• WHAT IS NEEDED:
Everything in the listing below from the line containing "crystal, space group, case, theory, remark, result" through the line containing "0.846 states/eV per atom" must be repeated exactly; the remaining lines are not wanted.

• DATASET:
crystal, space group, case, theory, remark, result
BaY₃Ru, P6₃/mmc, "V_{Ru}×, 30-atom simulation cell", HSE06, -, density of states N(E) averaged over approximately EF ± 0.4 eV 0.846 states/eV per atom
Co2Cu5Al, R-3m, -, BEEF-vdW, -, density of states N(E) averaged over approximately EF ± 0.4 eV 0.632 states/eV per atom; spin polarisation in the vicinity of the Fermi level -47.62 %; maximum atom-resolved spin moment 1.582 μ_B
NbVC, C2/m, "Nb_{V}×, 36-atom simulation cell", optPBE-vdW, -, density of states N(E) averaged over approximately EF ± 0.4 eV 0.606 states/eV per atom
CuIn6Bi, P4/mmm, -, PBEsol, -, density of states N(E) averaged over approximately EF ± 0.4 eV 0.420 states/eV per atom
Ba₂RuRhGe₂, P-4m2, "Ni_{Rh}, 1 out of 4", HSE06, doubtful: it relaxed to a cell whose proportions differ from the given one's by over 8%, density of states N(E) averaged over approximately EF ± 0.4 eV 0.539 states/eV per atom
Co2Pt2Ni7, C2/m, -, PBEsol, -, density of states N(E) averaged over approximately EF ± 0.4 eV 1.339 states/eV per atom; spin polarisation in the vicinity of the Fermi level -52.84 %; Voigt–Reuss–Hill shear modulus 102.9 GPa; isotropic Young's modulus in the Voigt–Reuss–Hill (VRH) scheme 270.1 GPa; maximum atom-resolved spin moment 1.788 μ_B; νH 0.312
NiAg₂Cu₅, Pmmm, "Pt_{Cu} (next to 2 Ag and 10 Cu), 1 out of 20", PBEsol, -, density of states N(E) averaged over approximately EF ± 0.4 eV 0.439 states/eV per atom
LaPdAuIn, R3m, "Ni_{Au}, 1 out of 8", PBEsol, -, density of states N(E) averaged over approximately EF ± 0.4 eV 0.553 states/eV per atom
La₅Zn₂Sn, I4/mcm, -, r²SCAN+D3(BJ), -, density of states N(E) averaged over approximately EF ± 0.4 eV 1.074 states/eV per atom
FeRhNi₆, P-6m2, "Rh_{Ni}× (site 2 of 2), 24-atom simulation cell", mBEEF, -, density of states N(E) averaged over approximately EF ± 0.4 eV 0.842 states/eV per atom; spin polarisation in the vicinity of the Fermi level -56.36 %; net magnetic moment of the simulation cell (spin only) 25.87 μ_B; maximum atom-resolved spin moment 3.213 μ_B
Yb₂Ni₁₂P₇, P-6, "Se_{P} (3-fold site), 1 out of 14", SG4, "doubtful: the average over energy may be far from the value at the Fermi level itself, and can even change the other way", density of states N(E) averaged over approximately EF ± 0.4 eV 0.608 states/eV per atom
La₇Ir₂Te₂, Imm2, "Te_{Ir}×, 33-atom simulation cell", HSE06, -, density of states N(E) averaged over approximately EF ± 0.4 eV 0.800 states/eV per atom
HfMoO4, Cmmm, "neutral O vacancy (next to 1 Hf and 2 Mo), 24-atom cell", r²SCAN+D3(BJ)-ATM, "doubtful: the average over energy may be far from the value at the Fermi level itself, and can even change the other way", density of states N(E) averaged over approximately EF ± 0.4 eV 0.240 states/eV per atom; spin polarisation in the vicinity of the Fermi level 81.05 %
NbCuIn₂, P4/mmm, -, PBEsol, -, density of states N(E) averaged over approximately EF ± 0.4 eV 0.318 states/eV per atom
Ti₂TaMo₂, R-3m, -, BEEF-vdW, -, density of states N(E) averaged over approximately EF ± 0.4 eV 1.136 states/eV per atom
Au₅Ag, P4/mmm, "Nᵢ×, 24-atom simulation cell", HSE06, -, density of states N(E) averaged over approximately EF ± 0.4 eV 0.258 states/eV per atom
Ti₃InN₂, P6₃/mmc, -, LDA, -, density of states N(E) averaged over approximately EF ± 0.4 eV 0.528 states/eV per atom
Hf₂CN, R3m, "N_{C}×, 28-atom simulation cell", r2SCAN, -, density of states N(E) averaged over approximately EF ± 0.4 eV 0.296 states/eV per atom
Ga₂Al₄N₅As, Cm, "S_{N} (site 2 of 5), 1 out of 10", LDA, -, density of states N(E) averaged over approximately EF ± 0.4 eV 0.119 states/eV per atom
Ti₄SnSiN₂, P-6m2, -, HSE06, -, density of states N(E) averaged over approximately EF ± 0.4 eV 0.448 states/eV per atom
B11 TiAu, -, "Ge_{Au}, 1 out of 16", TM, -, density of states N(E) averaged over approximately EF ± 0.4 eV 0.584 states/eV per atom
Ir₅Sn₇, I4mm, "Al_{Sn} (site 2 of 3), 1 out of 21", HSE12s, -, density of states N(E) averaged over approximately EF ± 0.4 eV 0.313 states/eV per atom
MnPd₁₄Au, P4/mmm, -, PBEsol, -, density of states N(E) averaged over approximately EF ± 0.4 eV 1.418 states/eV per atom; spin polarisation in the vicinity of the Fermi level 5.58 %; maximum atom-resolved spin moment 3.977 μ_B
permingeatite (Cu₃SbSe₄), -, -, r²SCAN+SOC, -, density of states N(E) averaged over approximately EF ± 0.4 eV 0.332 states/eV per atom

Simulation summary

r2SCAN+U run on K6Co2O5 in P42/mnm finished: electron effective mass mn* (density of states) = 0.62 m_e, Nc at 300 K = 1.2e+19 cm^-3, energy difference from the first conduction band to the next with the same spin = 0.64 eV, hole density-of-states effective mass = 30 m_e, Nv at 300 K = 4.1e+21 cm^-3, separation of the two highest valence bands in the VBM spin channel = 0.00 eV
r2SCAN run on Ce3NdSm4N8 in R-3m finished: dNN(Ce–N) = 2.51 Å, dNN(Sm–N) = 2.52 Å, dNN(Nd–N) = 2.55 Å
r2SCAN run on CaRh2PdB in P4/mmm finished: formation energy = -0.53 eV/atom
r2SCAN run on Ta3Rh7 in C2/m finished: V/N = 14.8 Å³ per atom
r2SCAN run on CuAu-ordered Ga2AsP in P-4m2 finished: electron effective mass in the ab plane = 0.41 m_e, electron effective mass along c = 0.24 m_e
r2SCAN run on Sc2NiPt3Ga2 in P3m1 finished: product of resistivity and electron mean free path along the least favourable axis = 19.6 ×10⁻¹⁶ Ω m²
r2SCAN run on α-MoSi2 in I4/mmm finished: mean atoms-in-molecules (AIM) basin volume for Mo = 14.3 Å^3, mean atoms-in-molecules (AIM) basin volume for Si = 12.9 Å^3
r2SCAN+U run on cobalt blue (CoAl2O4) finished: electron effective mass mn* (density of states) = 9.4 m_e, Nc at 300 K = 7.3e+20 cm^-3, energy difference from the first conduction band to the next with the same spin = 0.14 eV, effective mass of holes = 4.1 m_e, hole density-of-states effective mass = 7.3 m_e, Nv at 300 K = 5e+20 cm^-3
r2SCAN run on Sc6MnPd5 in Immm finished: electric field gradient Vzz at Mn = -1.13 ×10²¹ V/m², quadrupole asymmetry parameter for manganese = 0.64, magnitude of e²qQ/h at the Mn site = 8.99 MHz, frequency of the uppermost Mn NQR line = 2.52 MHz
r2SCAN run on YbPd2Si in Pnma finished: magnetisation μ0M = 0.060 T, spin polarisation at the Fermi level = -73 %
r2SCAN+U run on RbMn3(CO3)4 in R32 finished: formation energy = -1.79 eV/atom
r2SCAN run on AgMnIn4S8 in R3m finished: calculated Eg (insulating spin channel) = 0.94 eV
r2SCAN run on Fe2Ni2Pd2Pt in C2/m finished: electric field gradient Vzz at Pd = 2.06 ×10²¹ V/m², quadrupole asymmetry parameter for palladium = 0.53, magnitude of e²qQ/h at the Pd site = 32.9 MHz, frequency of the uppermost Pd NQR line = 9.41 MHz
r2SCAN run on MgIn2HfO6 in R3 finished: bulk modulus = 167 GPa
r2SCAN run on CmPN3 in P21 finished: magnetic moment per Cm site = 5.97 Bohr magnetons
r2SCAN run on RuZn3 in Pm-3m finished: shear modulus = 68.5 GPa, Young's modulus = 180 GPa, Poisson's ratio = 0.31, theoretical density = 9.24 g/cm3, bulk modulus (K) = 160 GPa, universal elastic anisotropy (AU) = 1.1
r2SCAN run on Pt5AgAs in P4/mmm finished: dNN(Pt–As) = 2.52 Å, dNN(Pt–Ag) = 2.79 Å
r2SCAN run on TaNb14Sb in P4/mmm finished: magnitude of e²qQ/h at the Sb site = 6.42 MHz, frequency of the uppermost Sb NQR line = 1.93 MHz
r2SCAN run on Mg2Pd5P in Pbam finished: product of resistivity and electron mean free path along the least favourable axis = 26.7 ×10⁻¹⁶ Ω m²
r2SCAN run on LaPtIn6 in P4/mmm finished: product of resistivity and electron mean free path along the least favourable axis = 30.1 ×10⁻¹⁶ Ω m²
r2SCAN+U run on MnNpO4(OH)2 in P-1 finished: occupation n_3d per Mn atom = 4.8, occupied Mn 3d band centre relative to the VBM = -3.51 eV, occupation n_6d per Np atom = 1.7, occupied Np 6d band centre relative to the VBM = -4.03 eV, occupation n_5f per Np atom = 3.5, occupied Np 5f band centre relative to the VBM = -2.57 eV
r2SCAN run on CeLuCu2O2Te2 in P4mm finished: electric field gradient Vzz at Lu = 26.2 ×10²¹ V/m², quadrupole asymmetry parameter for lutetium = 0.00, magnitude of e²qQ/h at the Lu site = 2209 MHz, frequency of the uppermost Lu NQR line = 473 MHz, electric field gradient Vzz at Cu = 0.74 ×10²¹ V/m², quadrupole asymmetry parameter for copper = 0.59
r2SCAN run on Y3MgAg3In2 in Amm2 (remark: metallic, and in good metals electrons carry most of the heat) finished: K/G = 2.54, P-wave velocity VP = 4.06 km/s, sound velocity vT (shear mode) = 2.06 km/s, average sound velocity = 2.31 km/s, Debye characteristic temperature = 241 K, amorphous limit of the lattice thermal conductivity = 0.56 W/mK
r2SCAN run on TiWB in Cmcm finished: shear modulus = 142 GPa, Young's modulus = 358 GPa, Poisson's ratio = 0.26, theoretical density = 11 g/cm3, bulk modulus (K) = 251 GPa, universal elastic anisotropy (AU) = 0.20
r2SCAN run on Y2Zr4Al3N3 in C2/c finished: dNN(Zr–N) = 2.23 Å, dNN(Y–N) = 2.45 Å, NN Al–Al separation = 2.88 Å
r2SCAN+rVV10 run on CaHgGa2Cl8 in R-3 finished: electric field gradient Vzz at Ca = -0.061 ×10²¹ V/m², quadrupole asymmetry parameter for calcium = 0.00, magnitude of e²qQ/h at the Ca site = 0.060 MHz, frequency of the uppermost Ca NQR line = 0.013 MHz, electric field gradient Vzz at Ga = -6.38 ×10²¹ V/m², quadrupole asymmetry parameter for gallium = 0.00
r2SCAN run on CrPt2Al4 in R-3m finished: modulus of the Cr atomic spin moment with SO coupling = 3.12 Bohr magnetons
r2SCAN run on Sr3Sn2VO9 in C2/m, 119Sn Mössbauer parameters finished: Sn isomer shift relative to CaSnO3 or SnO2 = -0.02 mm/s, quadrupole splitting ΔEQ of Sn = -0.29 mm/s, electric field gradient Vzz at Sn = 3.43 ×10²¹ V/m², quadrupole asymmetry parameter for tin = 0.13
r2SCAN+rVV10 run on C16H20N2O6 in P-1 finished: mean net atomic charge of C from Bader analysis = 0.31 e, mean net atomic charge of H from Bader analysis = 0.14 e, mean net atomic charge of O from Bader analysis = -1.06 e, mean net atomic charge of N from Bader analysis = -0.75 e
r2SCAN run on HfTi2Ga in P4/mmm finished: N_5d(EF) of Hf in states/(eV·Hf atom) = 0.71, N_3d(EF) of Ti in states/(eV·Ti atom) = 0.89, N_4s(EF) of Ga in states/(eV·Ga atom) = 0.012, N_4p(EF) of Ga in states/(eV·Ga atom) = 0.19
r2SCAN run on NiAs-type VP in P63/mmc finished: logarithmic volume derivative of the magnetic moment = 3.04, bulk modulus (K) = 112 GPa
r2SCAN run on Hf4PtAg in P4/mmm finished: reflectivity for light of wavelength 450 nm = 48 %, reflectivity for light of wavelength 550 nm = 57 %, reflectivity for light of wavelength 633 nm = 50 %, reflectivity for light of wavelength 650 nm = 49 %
...
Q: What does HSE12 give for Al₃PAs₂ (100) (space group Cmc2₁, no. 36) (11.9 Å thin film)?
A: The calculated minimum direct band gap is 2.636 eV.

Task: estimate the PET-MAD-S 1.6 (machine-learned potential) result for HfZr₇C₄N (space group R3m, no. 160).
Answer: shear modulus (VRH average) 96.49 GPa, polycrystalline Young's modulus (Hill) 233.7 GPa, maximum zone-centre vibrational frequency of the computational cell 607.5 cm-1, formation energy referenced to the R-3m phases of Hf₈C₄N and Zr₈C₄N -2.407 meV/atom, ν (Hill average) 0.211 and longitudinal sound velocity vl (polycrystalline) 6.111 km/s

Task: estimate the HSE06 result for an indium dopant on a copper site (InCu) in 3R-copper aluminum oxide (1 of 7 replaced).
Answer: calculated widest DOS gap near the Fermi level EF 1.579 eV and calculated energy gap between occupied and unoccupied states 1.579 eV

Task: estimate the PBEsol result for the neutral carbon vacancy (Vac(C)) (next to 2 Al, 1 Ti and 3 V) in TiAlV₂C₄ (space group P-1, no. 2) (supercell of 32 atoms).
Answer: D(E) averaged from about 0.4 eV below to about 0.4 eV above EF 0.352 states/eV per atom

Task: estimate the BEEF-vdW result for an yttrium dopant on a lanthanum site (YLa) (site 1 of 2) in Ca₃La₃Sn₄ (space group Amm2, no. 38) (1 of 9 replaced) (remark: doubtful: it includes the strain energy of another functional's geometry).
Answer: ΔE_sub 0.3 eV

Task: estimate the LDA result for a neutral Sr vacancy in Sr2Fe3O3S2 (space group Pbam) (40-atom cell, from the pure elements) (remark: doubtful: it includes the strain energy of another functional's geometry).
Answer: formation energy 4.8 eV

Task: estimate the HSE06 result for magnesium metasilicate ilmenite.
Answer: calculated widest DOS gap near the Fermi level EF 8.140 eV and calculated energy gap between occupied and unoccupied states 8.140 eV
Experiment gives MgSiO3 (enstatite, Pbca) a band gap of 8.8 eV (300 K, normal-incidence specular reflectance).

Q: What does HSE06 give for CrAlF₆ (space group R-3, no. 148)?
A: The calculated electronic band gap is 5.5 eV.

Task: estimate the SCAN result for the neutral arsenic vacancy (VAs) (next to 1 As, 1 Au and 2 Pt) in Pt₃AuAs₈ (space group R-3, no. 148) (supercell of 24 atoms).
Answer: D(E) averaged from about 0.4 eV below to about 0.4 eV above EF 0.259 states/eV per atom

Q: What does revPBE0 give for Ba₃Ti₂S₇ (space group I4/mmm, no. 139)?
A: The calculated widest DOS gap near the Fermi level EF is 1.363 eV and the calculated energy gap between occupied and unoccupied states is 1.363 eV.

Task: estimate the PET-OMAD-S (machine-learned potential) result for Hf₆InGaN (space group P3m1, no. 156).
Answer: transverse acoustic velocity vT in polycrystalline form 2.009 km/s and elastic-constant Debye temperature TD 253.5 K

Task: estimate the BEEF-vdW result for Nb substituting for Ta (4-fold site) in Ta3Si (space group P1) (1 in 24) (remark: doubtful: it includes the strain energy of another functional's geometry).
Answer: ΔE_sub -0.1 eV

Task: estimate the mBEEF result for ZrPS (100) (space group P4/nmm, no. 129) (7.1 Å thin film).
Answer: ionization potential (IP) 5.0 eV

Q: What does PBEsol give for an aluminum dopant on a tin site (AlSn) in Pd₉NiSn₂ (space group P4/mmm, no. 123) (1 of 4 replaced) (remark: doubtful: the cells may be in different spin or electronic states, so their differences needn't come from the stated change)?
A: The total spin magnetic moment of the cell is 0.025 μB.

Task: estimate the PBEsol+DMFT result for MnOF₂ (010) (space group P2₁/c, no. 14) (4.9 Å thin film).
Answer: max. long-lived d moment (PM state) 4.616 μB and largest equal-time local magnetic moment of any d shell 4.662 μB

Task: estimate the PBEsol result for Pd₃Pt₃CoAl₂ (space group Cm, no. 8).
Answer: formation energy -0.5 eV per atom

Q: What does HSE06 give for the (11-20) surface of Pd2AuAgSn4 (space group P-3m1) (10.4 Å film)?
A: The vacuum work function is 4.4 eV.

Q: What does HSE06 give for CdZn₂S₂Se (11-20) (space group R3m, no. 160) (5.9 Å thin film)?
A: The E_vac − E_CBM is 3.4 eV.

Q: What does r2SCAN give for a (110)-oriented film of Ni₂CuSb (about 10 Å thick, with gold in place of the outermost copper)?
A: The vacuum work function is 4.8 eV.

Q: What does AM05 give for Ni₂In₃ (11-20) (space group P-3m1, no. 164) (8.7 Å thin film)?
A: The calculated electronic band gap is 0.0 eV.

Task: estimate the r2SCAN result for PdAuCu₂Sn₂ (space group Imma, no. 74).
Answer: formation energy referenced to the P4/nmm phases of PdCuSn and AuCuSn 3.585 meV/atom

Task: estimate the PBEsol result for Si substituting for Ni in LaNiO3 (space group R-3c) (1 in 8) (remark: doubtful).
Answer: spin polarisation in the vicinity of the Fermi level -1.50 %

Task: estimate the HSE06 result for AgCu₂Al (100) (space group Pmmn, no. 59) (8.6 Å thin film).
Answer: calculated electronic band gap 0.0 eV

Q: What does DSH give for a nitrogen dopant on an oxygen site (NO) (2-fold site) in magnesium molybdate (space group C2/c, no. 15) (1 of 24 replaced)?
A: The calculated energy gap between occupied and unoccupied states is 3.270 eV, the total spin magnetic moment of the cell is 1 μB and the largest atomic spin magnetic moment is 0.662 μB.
---
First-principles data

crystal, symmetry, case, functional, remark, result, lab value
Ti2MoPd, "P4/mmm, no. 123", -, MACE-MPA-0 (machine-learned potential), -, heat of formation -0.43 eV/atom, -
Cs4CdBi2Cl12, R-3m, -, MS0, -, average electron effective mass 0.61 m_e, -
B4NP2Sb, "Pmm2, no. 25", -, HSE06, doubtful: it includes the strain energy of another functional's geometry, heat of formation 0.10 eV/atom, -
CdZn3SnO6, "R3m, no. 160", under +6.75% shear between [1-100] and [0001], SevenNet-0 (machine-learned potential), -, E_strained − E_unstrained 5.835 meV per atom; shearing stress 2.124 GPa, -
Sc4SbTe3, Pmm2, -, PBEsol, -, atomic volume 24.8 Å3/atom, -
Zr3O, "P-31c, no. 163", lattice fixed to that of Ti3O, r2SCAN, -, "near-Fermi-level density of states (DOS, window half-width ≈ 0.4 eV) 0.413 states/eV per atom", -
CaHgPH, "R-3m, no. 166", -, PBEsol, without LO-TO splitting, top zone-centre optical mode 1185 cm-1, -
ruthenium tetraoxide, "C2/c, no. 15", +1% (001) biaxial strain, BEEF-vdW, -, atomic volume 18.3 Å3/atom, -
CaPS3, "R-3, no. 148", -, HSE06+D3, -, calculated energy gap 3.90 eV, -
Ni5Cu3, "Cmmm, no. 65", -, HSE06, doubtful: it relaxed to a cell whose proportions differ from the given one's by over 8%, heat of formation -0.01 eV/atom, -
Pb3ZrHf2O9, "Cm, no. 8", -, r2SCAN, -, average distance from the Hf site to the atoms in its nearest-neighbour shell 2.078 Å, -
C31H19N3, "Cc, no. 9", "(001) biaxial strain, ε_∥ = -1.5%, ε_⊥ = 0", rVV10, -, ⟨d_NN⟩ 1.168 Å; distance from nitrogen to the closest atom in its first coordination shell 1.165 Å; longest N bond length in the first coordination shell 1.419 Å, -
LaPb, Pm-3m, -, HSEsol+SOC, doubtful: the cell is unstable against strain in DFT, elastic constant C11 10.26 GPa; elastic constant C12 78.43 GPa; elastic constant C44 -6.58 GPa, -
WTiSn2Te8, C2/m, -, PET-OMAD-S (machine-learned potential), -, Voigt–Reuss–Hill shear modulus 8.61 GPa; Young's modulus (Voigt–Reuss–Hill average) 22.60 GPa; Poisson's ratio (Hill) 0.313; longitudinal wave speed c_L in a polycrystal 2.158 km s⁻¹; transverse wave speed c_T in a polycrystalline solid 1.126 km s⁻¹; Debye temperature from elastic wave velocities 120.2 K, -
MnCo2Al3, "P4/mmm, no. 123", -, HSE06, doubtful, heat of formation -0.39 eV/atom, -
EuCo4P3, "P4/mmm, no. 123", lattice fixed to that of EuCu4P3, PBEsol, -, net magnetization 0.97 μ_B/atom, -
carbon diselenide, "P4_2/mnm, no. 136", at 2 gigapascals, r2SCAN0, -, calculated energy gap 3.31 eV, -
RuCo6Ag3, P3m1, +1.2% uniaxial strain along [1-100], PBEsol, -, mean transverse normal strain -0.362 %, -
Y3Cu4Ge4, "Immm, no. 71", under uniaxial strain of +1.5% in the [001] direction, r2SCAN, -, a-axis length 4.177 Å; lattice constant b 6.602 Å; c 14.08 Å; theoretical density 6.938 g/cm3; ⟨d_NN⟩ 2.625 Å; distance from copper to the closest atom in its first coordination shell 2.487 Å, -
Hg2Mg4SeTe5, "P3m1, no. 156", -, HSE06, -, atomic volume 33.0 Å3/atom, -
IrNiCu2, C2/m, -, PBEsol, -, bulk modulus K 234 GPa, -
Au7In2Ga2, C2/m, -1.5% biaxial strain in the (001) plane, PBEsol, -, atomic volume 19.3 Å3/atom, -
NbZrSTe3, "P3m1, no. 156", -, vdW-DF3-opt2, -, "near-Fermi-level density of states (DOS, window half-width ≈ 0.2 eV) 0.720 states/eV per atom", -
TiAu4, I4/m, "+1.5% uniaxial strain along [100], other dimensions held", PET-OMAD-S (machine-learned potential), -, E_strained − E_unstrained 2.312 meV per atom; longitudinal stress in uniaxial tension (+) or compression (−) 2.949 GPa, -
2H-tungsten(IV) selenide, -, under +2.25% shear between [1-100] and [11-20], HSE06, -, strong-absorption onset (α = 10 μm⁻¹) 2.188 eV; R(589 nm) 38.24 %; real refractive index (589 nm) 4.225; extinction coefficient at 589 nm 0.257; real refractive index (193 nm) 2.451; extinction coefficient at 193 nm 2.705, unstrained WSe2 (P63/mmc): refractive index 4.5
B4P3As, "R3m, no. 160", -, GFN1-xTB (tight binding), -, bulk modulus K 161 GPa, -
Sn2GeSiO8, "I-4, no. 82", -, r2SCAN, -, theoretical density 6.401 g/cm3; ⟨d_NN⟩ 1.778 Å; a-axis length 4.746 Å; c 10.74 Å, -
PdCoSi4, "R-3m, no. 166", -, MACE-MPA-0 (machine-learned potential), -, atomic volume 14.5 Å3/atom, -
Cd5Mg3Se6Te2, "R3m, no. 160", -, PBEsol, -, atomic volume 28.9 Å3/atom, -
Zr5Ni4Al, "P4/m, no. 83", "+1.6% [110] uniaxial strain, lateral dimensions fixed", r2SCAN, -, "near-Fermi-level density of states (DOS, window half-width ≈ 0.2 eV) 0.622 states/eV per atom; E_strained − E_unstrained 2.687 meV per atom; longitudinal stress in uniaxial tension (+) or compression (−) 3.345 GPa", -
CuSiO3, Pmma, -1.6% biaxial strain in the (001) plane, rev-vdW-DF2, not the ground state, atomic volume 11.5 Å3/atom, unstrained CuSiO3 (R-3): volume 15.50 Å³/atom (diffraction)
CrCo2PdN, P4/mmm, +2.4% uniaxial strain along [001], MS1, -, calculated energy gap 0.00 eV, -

• WRITTEN ANSWER:
crystal, space group, case, theory, remark, result
BaY₃Ru, P6₃/mmc, "V_{Ru}×, 30-atom simulation cell", HSE06, -, density of states N(E) averaged over approximately EF ± 0.4 eV 0.846 states/eV per atom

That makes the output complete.